Upcoming Filing Deadlines For Taxpayers With Foreign Assets And Accounts
TAMPA, FL, June 17, 2015 — The IRS recently reminded taxpayers with foreign assets and accounts of several upcoming filing deadlines. The most well-known of these reporting requirements is the FBAR, or Report of Foreign Bank and Financial Accounts, which must be filed with the Financial Crimes Enforcement Network (FinCEN) by June 30th. It is important to note that the FBAR filing requirement is separate and distinct from the taxpayer’s obligation to disclose their interest in a foreign account on Schedule B of their federal income tax return.
Subject to certain exceptions, United States persons are required to file an FBAR if:
(1) the United States person had a financial interest in or signature authority over at least one financial account located outside of the United States; and
(2) the aggregate value of all foreign financial accounts exceeded $10,000 at any time during the calendar year reported.
Federal law defines “United States persons” to include citizens, residents; entities, including but not limited to, corporations, partnerships, or limited liability companies, created or organized in the United States or under the laws of the United States; and trusts or estates formed under the laws of the United States.
In addition to the June 30th FBAR filing deadline, certain taxpayers may be subject to additional reporting requirements under the Foreign Account Tax Compliance Act (FATCA).
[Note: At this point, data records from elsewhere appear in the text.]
Relaxed structures from a DFT study of W on In's site in In2O3 (Ia-3); C2-symmetric In site

They can include metastable forms, forms that only their symmetry keeps from distorting, and reference structures, such as a clean host or a free molecule. Many lattices were held, and may come from another functional.

A supercell with the defect (31 In, 48 O and 1 W atoms, charge +3), relaxed in r2SCAN:
80
Lattice="0 0 -10.1756 0 10.1756 0 10.1756 0 0" pbc="T T T"
O 6.509 3.737 -9.186
O 1.418 6.52 -9.169
O 8.822 8.828 -9.188
O 3.433 1.166 -8.985
O 6.041 6.518 -8.868
O 9.189 1.419 -8.845
O 0.959 3.712 -8.839
O 8.813 6.049 -8.754
O 6.372 0.973 -8.741
O 3.734 4.023 -8.74
O 4.038 8.838 -8.748
O 1.469 9.342 -8.602
In 5.124 2.568 -7.931
In 10.113 7.57 -7.926
W 2.835 0 -7.632
In 7.973 0 -7.632
In 2.212 5.088 -7.632
In 7.279 5.088 -7.632
In 10.113 2.606 -7.337
In 5.124 7.608 -7.333
O 1.47 0.834 -6.66
O 4.038 1.337 -6.517
O 8.812 4.127 -6.51
O 3.735 6.152 -6.524
O 6.372 9.203 -6.522
O 6.041 3.657 -6.395
O 0.959 6.463 -6.425
O 9.189 8.756 -6.419
O 3.433 9.01 -6.279
O 8.823 1.348 -6.075
O 1.418 3.655 -6.094
O 6.509 6.439 -6.078
In 5.141 0.044 -5.08
In 7.651 2.896 -5.075
In 5.104 5.122 -5.066
In 10.166 5.064 -5.071
In 2.494 7.257 -5.079
In 7.624 7.952 -5.067
In 2.562 2.24 -5.037
In 10.139 10.156 -5.041
O 6.541 1.355 -4.118
O 3.678 3.769 -4.112
O 8.749 6.423 -4.113
O 1.45 8.831 -4.12
O 0.994 1.408 -3.786
O 4.094 6.555 -3.767
O 6.037 8.762 -3.761
O 3.764 0.967 -3.706
O 9.213 3.648 -3.749
O 6.433 4.123 -3.655
O 1.332 6.047 -3.656
O 8.829 9.183 -3.638
In 5.112 2.564 -2.876
In 0.002 7.62 -2.873
In 2.231 0 -2.544
In 7.292 0 -2.544
In 2.881 5.088 -2.544
In 7.979 5.088 -2.544
In 0.002 2.555 -2.215
In 5.112 7.612 -2.212
O 8.83 0.993 -1.449
O 1.332 4.129 -1.431
O 6.434 6.053 -1.433
O 3.764 9.208 -1.383
O 6.037 1.413 -1.327
O 4.094 3.62 -1.321
O 9.214 6.529 -1.339
O 0.994 8.767 -1.302
O 1.45 1.344 -0.968
O 8.749 3.753 -0.975
O 3.679 6.406 -0.977
O 6.54 8.82 -0.969
In 2.563 7.935 -0.051
In 10.139 0.019 -0.047
In 7.624 2.224 -0.021
In 2.493 2.919 -0.009
In 5.104 5.054 -0.022
In 10.166 5.112 -0.017
In 7.651 7.279 -0.013
In 5.141 10.132 -0.008

A supercell with the defect (63 In, 96 O and 1 W atoms, charge +3), relaxed in r2SCAN:
160
Lattice="-10.1756 -10.1756 0 -10.1756 0 -10.1756 0 -10.1756 -10.1756" pbc="T T T"
O -11.521 -11.532 -19.373
O -14.303 -13.853 -19.013
O -16.618 -16.354 -18.928
In -13.069 -15.266 -17.801
In -12.372 -10.176 -17.807
In -15.273 -12.721 -17.474
In -10.238 -7.573 -17.502
O -8.7 -9.338 -16.843
O -16.313 -19.01 -16.697
O -16.609 -14.32 -16.702
O -13.904 -11.152 -16.691
O -14.305 -16.71 -16.575
O -11.129 -11.588 -16.603
O -18.943 -16.701 -16.263
O -13.842 -13.922 -16.244
O -11.521 -8.82 -16.242
In -12.704 -17.459 -15.255
In -15.254 -15.245 -15.251
In -17.815 -13.065 -15.267
In -12.732 -12.388 -15.258
In -10.181 -5.092 -15.254
In -15.214 -20.308 -15.245
In -10.209 -10.197 -15.225
In -7.617 -7.94 -15.214
O -13.831 -18.993 -14.285
O -16.675 -16.603 -14.287
O -11.603 -13.922 -14.297
O -8.722 -11.514 -14.326
O -13.824 -8.834 -14.3
O -9.191 -8.764 -13.978
O -11.149 -16.693 -13.919
O -16.244 -13.835 -13.92
O -14.294 -11.596 -13.919
O -6.425 -9.213 -13.888
O -11.14 -6.526 -13.926
O -13.917 -16.229 -13.836
O -19.01 -14.299 -13.84
O -8.847 -14.299 -13.829
O -11.52 -11.164 -13.827
In -10.18 -12.731 -13.056
In -15.242 -17.788 -13.045
In -17.469 -15.263 -12.72
In -12.376 -15.263 -12.72
In -13.064 -10.172 -12.73
In -7.963 -10.186 -12.718
In -2.888 -10.179 -12.71
In -12.378 -5.088 -12.72
In -10.18 -17.796 -12.383
In -15.242 -12.739 -12.394
In -5.09 -12.721 -12.368
In -10.176 -7.63 -12.385
O -11.52 -19.363 -11.612
O -8.847 -16.228 -11.61
O -13.917 -14.298 -11.603
O -16.6 -11.138 -11.551
O -6.424 -11.147 -11.607
O -11.527 -9.199 -11.615
O -8.834 -6.052 -11.599
O -11.15 -13.835 -11.52
O -19.366 -11.586 -11.462
O -9.201 -11.599 -11.536
O -14.317 -8.755 -11.502
O -4.119 -8.755 -11.52
O -6.068 -6.516 -11.519
O -11.14 -3.651 -11.513
O -16.675 -13.924 -11.152
O -13.83 -11.534 -11.154
O -8.756 -8.826 -11.178
O -11.606 -6.425 -11.156
O -11.603 -16.605 -11.142
O -6.516 -13.938 -11.147
O -3.649 -11.517 -11.139
In -10.209 -20.33 -10.215
In -7.681 -17.432 -10.191
In -15.254 -15.282 -10.188
In -10.186 -15.243 -10.182
In -12.704 -13.068 -10.184
In -17.793 -12.411 -10.226
In -7.634 -12.379 -10.175
In -15.214 -10.219 -10.194
In -10.186 -10.177 -10.183
In -5.091 -10.173 -10.166
In -12.72 -7.963 -10.192
In -2.557 -7.963 -10.181
In -7.639 -7.286 -10.172
In -15.262 -5.103 -10.185
In -10.18 -5.083 -10.185
In -12.722 -2.89 -10.18
O -8.742 -13.926 -9.199
O -11.623 -11.509 -9.198
O -6.518 -8.821 -9.201
O -13.84 -6.44 -9.195
O -3.666 -6.429 -9.195
O -8.767 -3.65 -9.176
O -16.914 -9.02 -8.991
O -14.306 -13.817 -8.864
O -9.218 -16.673 -8.837
O -6.066 -11.598 -8.835
O -8.848 -11.147 -8.755
O -0.954 -8.763 -8.836
O -11.185 -8.744 -8.838
O -9.209 -6.482 -8.834
O -11.536 -4.131 -8.757
O -11.527 -14.287 -8.745
O -16.313 -11.517 -8.742
O -14.002 -9.208 -8.743
O -3.729 -9.199 -8.748
O -6.433 -6.032 -8.737
O -8.7 -0.838 -8.597
In -10.182 -12.72 -7.966
In -5.097 -7.63 -7.965
In -15.223 -7.606 -7.94
In -10.238 -2.603 -7.937
In -7.973 -15.273 -7.636
W -17.508 -10.176 -7.632
In -12.39 -10.176 -7.632
In -7.302 -10.176 -7.632
In -7.973 -5.079 -7.628
In -2.894 -5.086 -7.638
In -10.182 -7.632 -7.298
In -5.047 -2.569 -7.323
O -14.003 -11.143 -6.521
O -8.849 -9.204 -6.508
O -11.526 -6.065 -6.518
O -1.36 -6.045 -6.506
O -6.443 -3.998 -6.512
O -9.209 -13.869 -6.43
O -11.185 -11.608 -6.425
O -6.067 -8.754 -6.428
O -4.127 -6.498 -6.427
O -9.218 -3.678 -6.426
O -6.739 -1.156 -6.273
O -6.518 -11.531 -6.062
O -11.623 -8.843 -6.066
O -8.742 -6.425 -6.065
O -3.665 -3.735 -6.069
In -12.72 -12.388 -5.072
In -10.186 -10.174 -5.08
In -5.091 -10.179 -5.098
In -7.635 -7.972 -5.089
In -2.546 -7.285 -5.083
In -10.186 -5.108 -5.081
In -5.086 -5.073 -5.078
In -7.681 -2.919 -5.072
O -8.756 -11.525 -4.086
O -6.516 -6.413 -4.116
O -1.43 -3.751 -4.108
O -6.077 -3.625 -3.764
O -4.141 -1.42 -3.762
O -6.424 -9.204 -3.657
O -9.201 -8.752 -3.727
O -3.749 -6.058 -3.657
O -11.527 -11.152 -3.648
In -10.176 -12.721 -2.878
In -5.09 -7.631 -2.896
In -7.963 -10.166 -2.545
In -7.293 -5.088 -2.544
O -3.749 -4.117 -1.431
O -6.076 -6.551 -1.323
O -8.723 -8.837 -0.937

A supercell with the defect (31 In, 48 O and 1 W atoms, charge +3), relaxed in HSE06:
80
Lattice="0 0 -10.1514 0 10.1514 0 10.1514 0 0" pbc="T T T"
O 6.485 3.728 -9.163
O 8.8 8.808 -9.164
O 1.406 6.508 -9.146
O 3.425 1.161 -8.957
O 9.158 1.418 -8.823
O 0.95 3.707 -8.818
O 6.023 6.501 -8.846
O 6.35 0.971 -8.721
O 3.717 4.01 -8.721
O 8.783 6.036 -8.734
O 4.024 8.815 -8.73
O 1.467 9.323 -8.579
In 5.107 2.564 -7.912
In 10.08 7.547 -7.907
W 2.825 0 -7.614
In 7.951 0 -7.614
In 2.199 5.076 -7.614
In 7.253 5.076 -7.613
In 10.08 2.604 -7.32
In 5.107 7.587 -7.316
O 1.469 0.828 -6.647
O 4.025 1.335 -6.499
O 8.783 4.116 -6.494
O 3.717 6.141 -6.507
O 6.35 9.18 -6.506
O 6.022 3.65 -6.381
O 0.951 6.444 -6.409
O 9.158 8.734 -6.404
O 3.425 8.99 -6.271
O 8.8 1.344 -6.063
O 1.406 3.643 -6.081
O 6.486 6.423 -6.064
In 5.129 0.049 -5.067
In 7.627 2.891 -5.062
In 5.086 5.108 -5.053
In 10.134 5.051 -5.058
In 2.478 7.234 -5.065
In 7.599 7.933 -5.054
In 2.552 2.234 -5.024
In 10.107 10.129 -5.027
O 6.521 1.354 -4.106
O 3.664 3.759 -4.099
O 8.722 6.408 -4.1
O 1.44 8.807 -4.108
O 0.989 1.402 -3.778
O 4.077 6.538 -3.758
O 6.02 8.743 -3.752
O 3.751 0.967 -3.697
O 9.184 3.64 -3.74
O 6.412 4.111 -3.647
O 1.322 6.032 -3.648
O 8.802 9.159 -3.63
In 5.094 2.558 -2.868
In 10.147 7.602 -2.866
In 2.221 0 -2.538
In 7.269 0 -2.538
In 2.87 5.076 -2.538
In 7.954 5.076 -2.538
In 10.147 2.55 -2.21
In 5.094 7.593 -2.207
O 8.803 0.993 -1.446
O 1.322 4.119 -1.428
O 6.412 6.041 -1.429
O 3.751 9.184 -1.379
O 6.02 1.408 -1.324
O 4.077 3.614 -1.318
O 9.184 6.512 -1.336
O 0.988 8.75 -1.298
O 1.44 1.344 -0.967
O 8.722 3.744 -0.976
O 3.664 6.392 -0.977
O 6.521 8.798 -0.97
In 2.552 7.917 -0.052
In 10.107 0.023 -0.049
In 7.599 2.219 -0.022
In 2.478 2.917 -0.011
In 5.086 5.043 -0.023
In 10.134 5.101 -0.018
In 7.627 7.26 -0.013
In 5.128 10.103 -0.009

A supercell with the defect (31 In, 48 O and 1 W atoms, charge +3), relaxed in PBEsol:
80
Lattice="0 0 -10.1698 0 10.1698 0 10.1698 0 0" pbc="T T T"
O 6.498 3.734 -9.18
O 1.411 6.517 -9.163
O 8.809 8.823 -9.182
O 3.428 1.167 -8.987
O 6.036 6.509 -8.862
O 9.177 1.417 -8.839
O 0.955 3.711 -8.833
O 8.803 6.047 -8.75
O 6.364 0.975 -8.738
O 3.727 4.02 -8.738
O 4.03 8.834 -8.74
O 1.456 9.335 -8.601
In 5.117 2.568 -7.927
In 10.103 7.568 -7.924
W 2.831 0 -7.628
In 7.964 0 -7.627
In 2.205 5.085 -7.628
In 7.269 5.085 -7.627
In 10.103 2.602 -7.33
In 5.116 7.602 -7.328
O 1.458 0.835 -6.651
O 4.03 1.335 -6.517
O 8.803 4.123 -6.505
O 3.728 6.15 -6.517
O 6.364 9.195 -6.516
O 6.035 3.66 -6.392
O 0.955 6.457 -6.422
O 9.176 8.753 -6.416
O 3.429 9.002 -6.269
O 8.81 1.347 -6.072
O 1.412 3.653 -6.092
O 6.499 6.436 -6.074
In 5.133 0.044 -5.079
In 7.64 2.896 -5.072
In 5.095 5.119 -5.062
In 10.155 5.06 -5.068
In 2.487 7.252 -5.076
In 7.614 7.95 -5.064
In 2.555 2.235 -5.035
In 10.128 10.151 -5.04
O 6.529 1.355 -4.113
O 3.673 3.766 -4.108
O 8.741 6.42 -4.11
O 1.44 8.826 -4.116
O 0.989 1.406 -3.781
O 4.085 6.549 -3.763
O 6.029 8.758 -3.758
O 3.756 0.967 -3.707
O 9.201 3.648 -3.746
O 6.425 4.12 -3.655
O 1.326 6.044 -3.656
O 8.818 9.178 -3.638
In 5.103 2.562 -2.877
In 10.166 7.616 -2.875
In 2.222 0 -2.542
In 7.28 0 -2.542
In 2.876 5.085 -2.543
In 7.971 5.085 -2.543
In 10.166 2.553 -2.211
In 5.102 7.608 -2.207
O 8.818 0.992 -1.446
O 1.326 4.126 -1.429
O 6.425 6.05 -1.43
O 3.756 9.203 -1.379
O 6.03 1.411 -1.327
O 4.084 3.621 -1.323
O 9.201 6.524 -1.339
O 0.989 8.764 -1.304
O 1.441 1.343 -0.968
O 8.741 3.75 -0.976
O 3.673 6.404 -0.977
O 6.528 8.815 -0.97
In 10.128 0.018 -0.045
In 7.614 2.22 -0.021
In 2.487 2.918 -0.009
In 5.095 5.05 -0.023
In 10.155 5.11 -0.017
In 7.64 7.273 -0.012
In 2.555 7.934 -0.05
In 5.132 10.126 -0.006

FATCA was passed, in part, to deal with the prevalence of undeclared foreign bank accounts held by U.S. taxpayers. The complete IRS guidance on foreign asset and account reporting deadlines can be viewed here.
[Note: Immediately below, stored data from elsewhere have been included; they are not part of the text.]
Relaxed structures: AgIn2AsS2

In AgIn2AsS2, every As atom was replaced by P, Sb or Bi. Each began in the structure of AgIn2AsS2, and the atoms and the lattice relaxed within its symmetry.

AgIn2PS2 (I-4m2), relaxed in PBEsol (VASP):
{"group": "I-4m2", "cell": {"a": 4.085, "c": 17.55}, "sites": [["Ag", "2a", 0, 0, 0], ["In", "4e", 0, 0, 0.3346], ["P", "2c", 0, 0.5, 0.25], ["S", "4f", 0, 0.5, 0.5828]]}

AgIn2SbS2 (I-4m2), relaxed in PBEsol (VASP):
{"group": "I-4m2", "cell": {"a": 4.302, "c": 17.66}, "sites": [["Ag", "2a", 0, 0, 0], ["In", "4e", 0, 0, 0.3479], ["S", "4f", 0, 0.5, 0.5744], ["Sb", "2c", 0, 0.5, 0.25]]}

AgIn2BiS2 (I-4m2), relaxed in PBEsol (VASP):
{"group": "I-4m2", "cell": {"a": 4.344, "c": 17.86}, "sites": [["Ag", "2a", 0, 0, 0], ["Bi", "2c", 0, 0.5, 0.25], ["In", "4e", 0, 0, 0.3521], ["S", "4f", 0, 0.5, 0.5719]]}

AgIn2PS2 (I-4m2), held on the lattice of AgIn2AsS2, relaxed in r2SCAN (VASP):
{"group": "I-4m2", "cell": {"a": 4.172, "c": 17.864}, "sites": [["Ag", "2a", 0, 0, 0], ["In", "4e", 0, 0, 0.3332], ["P", "2c", 0, 0.5, 0.25], ["S", "4f", 0, 0.5, 0.5863]]}

AgIn2PS2 (I-4m2), held on the lattice of AgIn2AsS2, relaxed in PBEsol (VASP):
{"group": "I-4m2", "cell": {"a": 4.155, "c": 17.585}, "sites": [["Ag", "2a", 0, 0, 0], ["In", "4e", 0, 0, 0.3344], ["P", "2c", 0, 0.5, 0.25], ["S", "4f", 0, 0.5, 0.5833]]}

While there are several options available to taxpayers with noncompliant offshore accounts, including specially-tailored IRS voluntary disclosure programs, they face the potential for onerous civil penalties and possible criminal prosecution. For example, taxpayers who fail to file an FBAR when required by law face a civil penalty up to $10,000 per violation for nonwillful violations that are not due to reasonable cause. For willful violations, the penalty may be the greater of $100,000 or 50 percent of the balance in the account at the time of the violation, for each violation. The IRS recently issued interim guidance regarding when and to what extent it will assert the FBAR civil willfulness penalties.
“Willfulness” is a legal principle that, in theory at least, distinguishes knowing and intentional violations of the tax laws from mistaken or unintentional violations. Not surprisingly, the government may take a different view than the taxpayer as to whether his or her conduct was willful. Thus, taxpayers with undeclared foreign accounts should consult counsel experienced in dealing with these willfulness determinations. This standard not only impacts the potential civil penalties imposed for an FBAR violation but will also be evaluated by the IRS and Department of Justice in determining whether to pursue a criminal prosecution. According to the IRS, chronicled here, over fifty clients and their enablers at UBS AG alone have been prosecuted since 2009 for tax fraud and FBAR violations relating to undeclared foreign accounts. The government has subsequently set its sights beyond UBS to other Swiss banks and to banks in other jurisdictions, including India, Israel, and the Caribbean.